US 12,259,919 B2
	Rare topic detection using hierarchical clustering
Raghu Ganti, White Plains, NY (US); Mudhakar Srivatsa, White Plains, NY (US); Shreeranjani Srirangamsridharan, White Plains, NY (US); Yeon-sup Lim, White Plains, NY (US); and Dakshi Agrawal, Monsey, NY (US)
Assigned to INTERNATIONAL BUSINESS MACHINES CORPORATION, Armonk, NY (US)
Filed by INTERNATIONAL BUSINESS MACHINES CORPORATION, Armonk, NY (US)
Filed on Oct. 8, 2019, as Appl. No. 16/596,399.
Prior Publication US 2021/0103608 A1, Apr. 8, 2021
Int. Cl. G06F 16/353 (2025.01); G06F 16/334 (2025.01); G06N 5/04 (2023.01); G06N 20/00 (2019.01)

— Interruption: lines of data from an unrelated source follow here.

Neural-network predictions for known or invented materials (not first-principles results).

[ML-r2SCAN] melt-quenched amorphous W–Nb–O (16.5 at.% W, 9.7 at.% Nb and 73.8 at.% O) (remark: a learned potential made the glass): total dielectric constant (electronic + ionic) = 14.1
[ML-r2SCAN] melt-quenched amorphous Bi–Ti–O (23.5 at.% Bi, 13.8 at.% Ti and 62.8 at.% O) (remark: a learned potential made the glass): total dielectric constant (electronic + ionic) = 29.4
[ML-r2SCAN] amorphous Y46Hf45Zr9 oxide (remark: a learned potential made the glass): total dielectric constant (electronic + ionic) = 19.7
[ML-r2SCAN] amorphous Hf71Nb17Bi12 oxide (remark: a learned potential made the glass): total dielectric constant (electronic + ionic) = 21.0
[ML-r2SCAN] amorphous Ge48As21Se31 (remark: a learned potential made the glass): total dielectric constant (electronic + ionic) = 20.2
[ML-r2SCAN] melt-quenched amorphous B–Mg–Si–O–N (27.2 at.% B, 8.1 at.% Mg, 7.2 at.% Si, 46 at.% O and 11.5 at.% N) (remark: a learned potential made the glass): total dielectric constant (electronic + ionic) = 5.23
[ML-r2SCAN] melt-quenched amorphous Si–B–O–N (35.7 at.% Si, 6.3 at.% B, 12.2 at.% O and 45.8 at.% N) (remark: a learned potential made the glass): total dielectric constant (electronic + ionic) = 7.32
[ML-r2SCAN] amorphous Si80Zr11B5Ca4 oxynitride with 75% N (remark: a learned potential made the glass): total dielectric constant (electronic + ionic) = 9.5
[ML-r2SCAN] melt-quenched amorphous GeSeS (atomic ratio Ge:Se:S = 42:29:29) (remark: a learned potential made the glass): total dielectric constant (electronic + ionic) = 13.4
[ML-r2SCAN] melt-quenched amorphous HfSiTeSe (atomic ratio Hf:Si:Te:Se = 32:20:32:16) (remark: a learned potential made the glass): total dielectric constant (electronic + ionic) = 17.7
[ML-r2SCAN] amorphous Ni75P25 oxide (remark: a learned potential made the glass): total dielectric constant (electronic + ionic) = 9.2
[ML-r2SCAN] melt-quenched amorphous Bi–Zr–Ga–O (32.4 at.% Bi, 4.7 at.% Zr, 2 at.% Ga and 60.9 at.% O) (remark: a learned potential made the glass): total dielectric constant (electronic + ionic) = 25.3
[ML-r2SCAN] amorphous N45Zr36Si13Hf6 oxide (remark: a learned potential made the glass): total dielectric constant (electronic + ionic) = 12.2
[ML-r2SCAN] melt-quenched amorphous Nb–Hf–O (27.3 at.% Nb, 1.4 at.% Hf and 71.2 at.% O) (remark: a learned potential made the glass): total dielectric constant (electronic + ionic) = 23.9
[ML-r2SCAN] melt-quenched amorphous GeTeSe (atomic ratio Ge:Te:Se = 31:34:35) (remark: a learned potential made the glass): total dielectric constant (electronic + ionic) = 15.2
[ML-r2SCAN] amorphous Ge41Al29Sn20Zn10 oxide (remark: a learned potential made the glass): total dielectric constant (electronic + ionic) = 9.9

CaZrGeO5 (C2/c), (100) surface by ML-r2SCAN meta-GGA -> tensile surface stress averaged over directions 2.08 N/m
CrH4TaO2 (P2_1/c), (100) slab by ML-r2SCAN+rVV10 -> tensile surface stress averaged over directions 0.32 N/m
Co2SiAl (P4/mmm), (111) surface by ML-r2SCAN meta-GGA -> tensile surface stress averaged over directions 3.59 N/m
GeRu2O7 (P2_1/c), (001) slab by ML-r2SCAN meta-GGA -> tensile surface stress averaged over directions 0.84 N/m
MoScO4 (I4_1/amd), (100) slab by ML-r2SCAN+U -> tensile surface stress averaged over directions 1.72 N/m
Bi3Ti (P2_1/c), (111) slab by ML-r2SCAN+rVV10 -> tensile surface stress averaged over directions 0.67 N/m
ErKSi3P2S13 (C2/c), (111) slab by ML-r2SCAN+rVV10 -> tensile surface stress averaged over directions 0.03 N/m
MnCaBaO4 (I4/mmm), (100) slab by ML-r2SCAN+U -> tensile surface stress averaged over directions 1.38 N/m
NiHo2B10 (Pbam), (110) slab by ML-r2SCAN meta-GGA -> tensile surface stress averaged over directions 1.25 N/m
Ho4GeO (Imma), (110) slab by ML-r2SCAN meta-GGA -> tensile surface stress averaged over directions 1.04 N/m
HfNiSi2 (Cmcm), (110) surface by ML-r2SCAN meta-GGA -> tensile surface stress averaged over directions 1.49 N/m
Ta5N6 (P6_3/mcm), (10-12) slab by ML-r2SCAN meta-GGA -> tensile surface stress averaged over directions 0.95 N/m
## Li2YCeF8 in I-4
ML-r2SCAN+U results
estimated direct gap Eg^dir: 2.1 eV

Predictions of a model fitted to DFT for possibly hypothetical materials (not simulated directly).

ML-r2SCAN+rVV10 run on ordered Bi2Te0.75Se2.25 in Cmc21, 300 K finished: coherences' conductivity κC as a percentage of total lattice thermal conductivity = 25
ML-r2SCAN run on SrCo2Te2 in I4/mmm finished: volume-specific absorption cross-section σ_abs/V of a small sphere in H₂O (700–1350 nm) = 6.8 μm²/μm³
ML-HSE06 run on (11-20)-oriented SiAs surface in R3m, from the bulk band edges finished: CBM depth below vacuum = 3.9 eV
ML-r2SCAN run on CaLaNi6Sb4 in P-6m2 finished: abs((N_↑ − N_↓)/(N_↑ + N_↓)) at EF = 3 %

# ML estimates for real and hypothetical materials (not simulated directly)

ML-r²SCAN+U run on MnTa3(PO4)6 in P1 finished: characteristic Debye temperature Θ = 385 K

CPC G06F 16/353 (2019.01) [G06F 16/3347 (2019.01); G06N 5/04 (2013.01); G06N 20/00 (2019.01)]

20 Claims

1. A method for providing rare topic detection using hierarchical topic modeling by a processor, comprising:

executing machine learning logic to learn a hierarchical topic model from one or more data sources;

in conjunction with learning the hierarchical topic model, executing the machine learning logic to train the hierarchical topic model by iteratively removing one or more dominant words in a selected cluster using the hierarchical topic model during a progressive drilldown operation through a plurality of hierarchical topic modelling executions, wherein, at each iteration of the plurality of hierarchical topic modelling executions, the progressive drilldown operation removes those of the one or more dominant words identified during a previous iteration which are no longer discriminatory for a next execution of the plurality of hierarchical topic modelling executions, and wherein the dominant words comprise words appearing in at least a defined percentage of conversations, relative to other non-dominant words appearing in less than the defined percentage of the conversations, as identified in the one or more data sources, and the dominant words that relate to one or more primary topics of the cluster; and

executing the machine learning logic to further train the learned hierarchical topic model by seeding the learned hierarchical topic model with one or more words, n-grams, phrases, and text snippets to evolve the hierarchical topic model, wherein the removed dominant words are reinstated upon completion of the seeding, and wherein each of the dominant words removed from each iteration and reinstated upon completion of the seeding are together used to form a natural language explanation, provided to a user by way of a user interface, of each of the one or more primary topics resulting from the hierarchical topic model within a corpus of the one or more data sources.